**TASK DETAILS**. What you give back must match the records below word for word.
#### DATA TO USE ####
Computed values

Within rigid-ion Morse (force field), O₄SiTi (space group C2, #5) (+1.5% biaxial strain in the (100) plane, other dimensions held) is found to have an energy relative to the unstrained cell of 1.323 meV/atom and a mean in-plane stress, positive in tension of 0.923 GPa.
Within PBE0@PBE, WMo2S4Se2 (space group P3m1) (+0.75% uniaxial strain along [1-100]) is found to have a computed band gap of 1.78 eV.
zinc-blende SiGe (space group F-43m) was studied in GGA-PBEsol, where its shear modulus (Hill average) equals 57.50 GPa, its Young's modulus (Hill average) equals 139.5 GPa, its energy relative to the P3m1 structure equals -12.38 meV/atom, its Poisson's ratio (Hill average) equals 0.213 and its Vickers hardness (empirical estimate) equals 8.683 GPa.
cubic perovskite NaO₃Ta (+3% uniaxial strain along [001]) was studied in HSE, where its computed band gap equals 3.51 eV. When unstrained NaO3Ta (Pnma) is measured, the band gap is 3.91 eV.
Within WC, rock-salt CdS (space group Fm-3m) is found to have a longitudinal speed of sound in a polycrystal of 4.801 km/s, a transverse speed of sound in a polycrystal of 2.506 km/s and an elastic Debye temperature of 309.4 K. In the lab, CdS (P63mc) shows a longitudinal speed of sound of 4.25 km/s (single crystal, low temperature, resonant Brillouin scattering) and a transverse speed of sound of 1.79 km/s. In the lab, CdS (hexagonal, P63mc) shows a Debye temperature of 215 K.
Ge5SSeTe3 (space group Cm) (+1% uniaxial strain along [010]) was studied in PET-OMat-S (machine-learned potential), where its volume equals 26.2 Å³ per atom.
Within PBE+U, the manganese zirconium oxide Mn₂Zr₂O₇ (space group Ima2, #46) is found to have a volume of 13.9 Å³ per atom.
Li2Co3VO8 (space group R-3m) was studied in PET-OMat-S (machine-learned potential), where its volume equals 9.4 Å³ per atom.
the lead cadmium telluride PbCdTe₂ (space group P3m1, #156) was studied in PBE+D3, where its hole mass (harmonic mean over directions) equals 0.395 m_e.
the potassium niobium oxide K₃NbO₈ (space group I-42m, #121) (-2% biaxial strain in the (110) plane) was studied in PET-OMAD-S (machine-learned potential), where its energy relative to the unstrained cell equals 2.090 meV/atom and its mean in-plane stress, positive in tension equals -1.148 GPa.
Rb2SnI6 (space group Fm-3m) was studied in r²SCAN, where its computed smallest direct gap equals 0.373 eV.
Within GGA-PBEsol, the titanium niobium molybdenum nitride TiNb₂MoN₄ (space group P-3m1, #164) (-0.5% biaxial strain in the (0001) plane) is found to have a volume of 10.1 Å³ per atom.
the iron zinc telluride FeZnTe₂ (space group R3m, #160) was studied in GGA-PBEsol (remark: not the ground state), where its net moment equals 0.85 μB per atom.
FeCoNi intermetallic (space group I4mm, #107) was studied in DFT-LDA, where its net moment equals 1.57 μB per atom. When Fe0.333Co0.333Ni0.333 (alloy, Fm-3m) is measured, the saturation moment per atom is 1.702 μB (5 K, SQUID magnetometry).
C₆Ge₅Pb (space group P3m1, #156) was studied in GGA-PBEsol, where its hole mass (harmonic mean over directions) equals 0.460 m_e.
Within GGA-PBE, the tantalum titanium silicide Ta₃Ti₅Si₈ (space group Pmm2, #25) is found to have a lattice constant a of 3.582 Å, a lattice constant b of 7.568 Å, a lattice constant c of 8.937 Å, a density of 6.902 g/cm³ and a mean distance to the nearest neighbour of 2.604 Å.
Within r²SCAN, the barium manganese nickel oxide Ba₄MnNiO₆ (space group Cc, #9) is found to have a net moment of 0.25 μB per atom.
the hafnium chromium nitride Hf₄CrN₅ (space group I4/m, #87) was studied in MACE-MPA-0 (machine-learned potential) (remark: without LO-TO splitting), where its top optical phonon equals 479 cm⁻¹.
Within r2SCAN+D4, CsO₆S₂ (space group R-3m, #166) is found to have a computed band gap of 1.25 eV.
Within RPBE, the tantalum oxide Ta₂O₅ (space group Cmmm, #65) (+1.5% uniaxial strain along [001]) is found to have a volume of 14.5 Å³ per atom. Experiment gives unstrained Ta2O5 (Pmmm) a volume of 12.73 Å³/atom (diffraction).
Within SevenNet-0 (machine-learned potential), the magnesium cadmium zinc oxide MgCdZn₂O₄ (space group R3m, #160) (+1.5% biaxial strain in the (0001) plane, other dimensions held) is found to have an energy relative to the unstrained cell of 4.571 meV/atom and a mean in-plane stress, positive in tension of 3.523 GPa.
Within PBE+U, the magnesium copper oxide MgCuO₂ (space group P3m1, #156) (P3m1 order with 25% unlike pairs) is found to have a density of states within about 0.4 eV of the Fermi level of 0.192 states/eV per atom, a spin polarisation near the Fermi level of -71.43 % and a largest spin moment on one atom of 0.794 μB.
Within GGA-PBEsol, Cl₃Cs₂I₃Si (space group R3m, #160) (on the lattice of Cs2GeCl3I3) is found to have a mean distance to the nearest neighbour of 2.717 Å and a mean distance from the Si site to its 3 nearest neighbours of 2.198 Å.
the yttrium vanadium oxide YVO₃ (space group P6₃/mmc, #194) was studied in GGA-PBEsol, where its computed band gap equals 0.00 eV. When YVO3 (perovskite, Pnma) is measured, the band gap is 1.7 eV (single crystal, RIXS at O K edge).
####
**REPLY TO THE TASK**.
Computed values

Within rigid-ion Morse (force field), O₄SiTi (space group C2, #5) (+1.5% biaxial strain in the (100) plane, other dimensions held) is found to have an energy relative to the unstrained cell of 1.323 meV/atom and a mean in-plane stress, positive in tension of 0.923 GPa.
Within PBE0@PBE, WMo2S4Se2 (space group P3m1) (+0.75% uniaxial strain along [1-100]) is found to have a computed band gap of 1.78 eV.
zinc-blende SiGe (space group F-43m) was studied in GGA-PBEsol, where its shear modulus (Hill average) equals 57.50 GPa, its Young's modulus (Hill average) equals 139.5 GPa, its energy relative to the P3m1 structure equals -12.38 meV/atom, its Poisson's ratio (Hill average) equals 0.213 and its Vickers hardness (empirical estimate) equals 8.683 GPa.
cubic perovskite NaO₃Ta (+3% uniaxial strain along [001]) was studied in HSE, where its computed band gap equals 3.51 eV. When unstrained NaO3Ta (Pnma) is measured, the band gap is 3.91 eV.
Within WC, rock-salt CdS (space group Fm-3m) is found to have a longitudinal speed of sound in a polycrystal of 4.801 km/s, a transverse speed of sound in a polycrystal of 2.506 km/s and an elastic Debye temperature of 309.4 K. In the lab, CdS (P63mc) shows a longitudinal speed of sound of 4.25 km/s (single crystal, low temperature, resonant Brillouin scattering) and a transverse speed of sound of 1.79 km/s. In the lab, CdS (hexagonal, P63mc) shows a Debye temperature of 215 K.
Ge5SSeTe3 (space group Cm) (+1% uniaxial strain along [010]) was studied in PET-OMat-S (machine-learned potential), where its volume equals 26.2 Å³ per atom.
Within PBE+U, the manganese zirconium oxide Mn₂Zr₂O₇ (space group Ima2, #46) is found to have a volume of 13.9 Å³ per atom.
Li2Co3VO8 (space group R-3m) was studied in PET-OMat-S (machine-learned potential), where its volume equals 9.4 Å³ per atom.
the lead cadmium telluride PbCdTe₂ (space group P3m1, #156) was studied in PBE+D3, where its hole mass (harmonic mean over directions) equals 0.395 m_e.
the potassium niobium oxide K₃NbO₈ (space group I-42m, #121) (-2% biaxial strain in the (110) plane) was studied in PET-OMAD-S (machine-learned potential), where its energy relative to the unstrained cell equals 2.090 meV/atom and its mean in-plane stress, positive in tension equals -1.148 GPa.
Rb2SnI6 (space group Fm-3m) was studied in r²SCAN, where its computed smallest direct gap equals 0.373 eV.
Within GGA-PBEsol, the titanium niobium molybdenum nitride TiNb₂MoN₄ (space group P-3m1, #164) (-0.5% biaxial strain in the (0001) plane) is found to have a volume of 10.1 Å³ per atom.
the iron zinc telluride FeZnTe₂ (space group R3m, #160) was studied in GGA-PBEsol (remark: not the ground state), where its net moment equals 0.85 μB per atom.
FeCoNi intermetallic (space group I4mm, #107) was studied in DFT-LDA, where its net moment equals 1.57 μB per atom. When Fe0.333Co0.333Ni0.333 (alloy, Fm-3m) is measured, the saturation moment per atom is 1.702 μB (5 K, SQUID magnetometry).
C₆Ge₅Pb (space group P3m1, #156) was studied in GGA-PBEsol, where its hole mass (harmonic mean over directions) equals 0.460 m_e.
Within GGA-PBE, the tantalum titanium silicide Ta₃Ti₅Si₈ (space group Pmm2, #25) is found to have a lattice constant a of 3.582 Å, a lattice constant b of 7.568 Å, a lattice constant c of 8.937 Å, a density of 6.902 g/cm³ and a mean distance to the nearest neighbour of 2.604 Å.
Within r²SCAN, the barium manganese nickel oxide Ba₄MnNiO₆ (space group Cc, #9) is found to have a net moment of 0.25 μB per atom.
the hafnium chromium nitride Hf₄CrN₅ (space group I4/m, #87) was studied in MACE-MPA-0 (machine-learned potential) (remark: without LO-TO splitting), where its top optical phonon equals 479 cm⁻¹.
Within r2SCAN+D4, CsO₆S₂ (space group R-3m, #166) is found to have a computed band gap of 1.25 eV.
Within RPBE, the tantalum oxide Ta₂O₅ (space group Cmmm, #65) (+1.5% uniaxial strain along [001]) is found to have a volume of 14.5 Å³ per atom. Experiment gives unstrained Ta2O5 (Pmmm) a volume of 12.73 Å³/atom (diffraction).
Within SevenNet-0 (machine-learned potential), the magnesium cadmium zinc oxide MgCdZn₂O₄ (space group R3m, #160) (+1.5% biaxial strain in the (0001) plane, other dimensions held) is found to have an energy relative to the unstrained cell of 4.571 meV/atom and a mean in-plane stress, positive in tension of 3.523 GPa.
Within PBE+U, the magnesium copper oxide MgCuO₂ (space group P3m1, #156) (P3m1 order with 25% unlike pairs) is found to have a density of states within about 0.4 eV of the Fermi level of 0.192 states/eV per atom, a spin polarisation near the Fermi level of -71.43 % and a largest spin moment on one atom of 0.794 μB.
Within GGA-PBEsol, Cl₃Cs₂I₃Si (space group R3m, #160) (on the lattice of Cs2GeCl3I3) is found to have a mean distance to the nearest neighbour of 2.717 Å and a mean distance from the Si site to its 3 nearest neighbours of 2.198 Å.
the yttrium vanadium oxide YVO₃ (space group P6₃/mmc, #194) was studied in GGA-PBEsol, where its computed band gap equals 0.00 eV. When YVO3 (perovskite, Pnma) is measured, the band gap is 1.7 eV (single crystal, RIXS at O K edge).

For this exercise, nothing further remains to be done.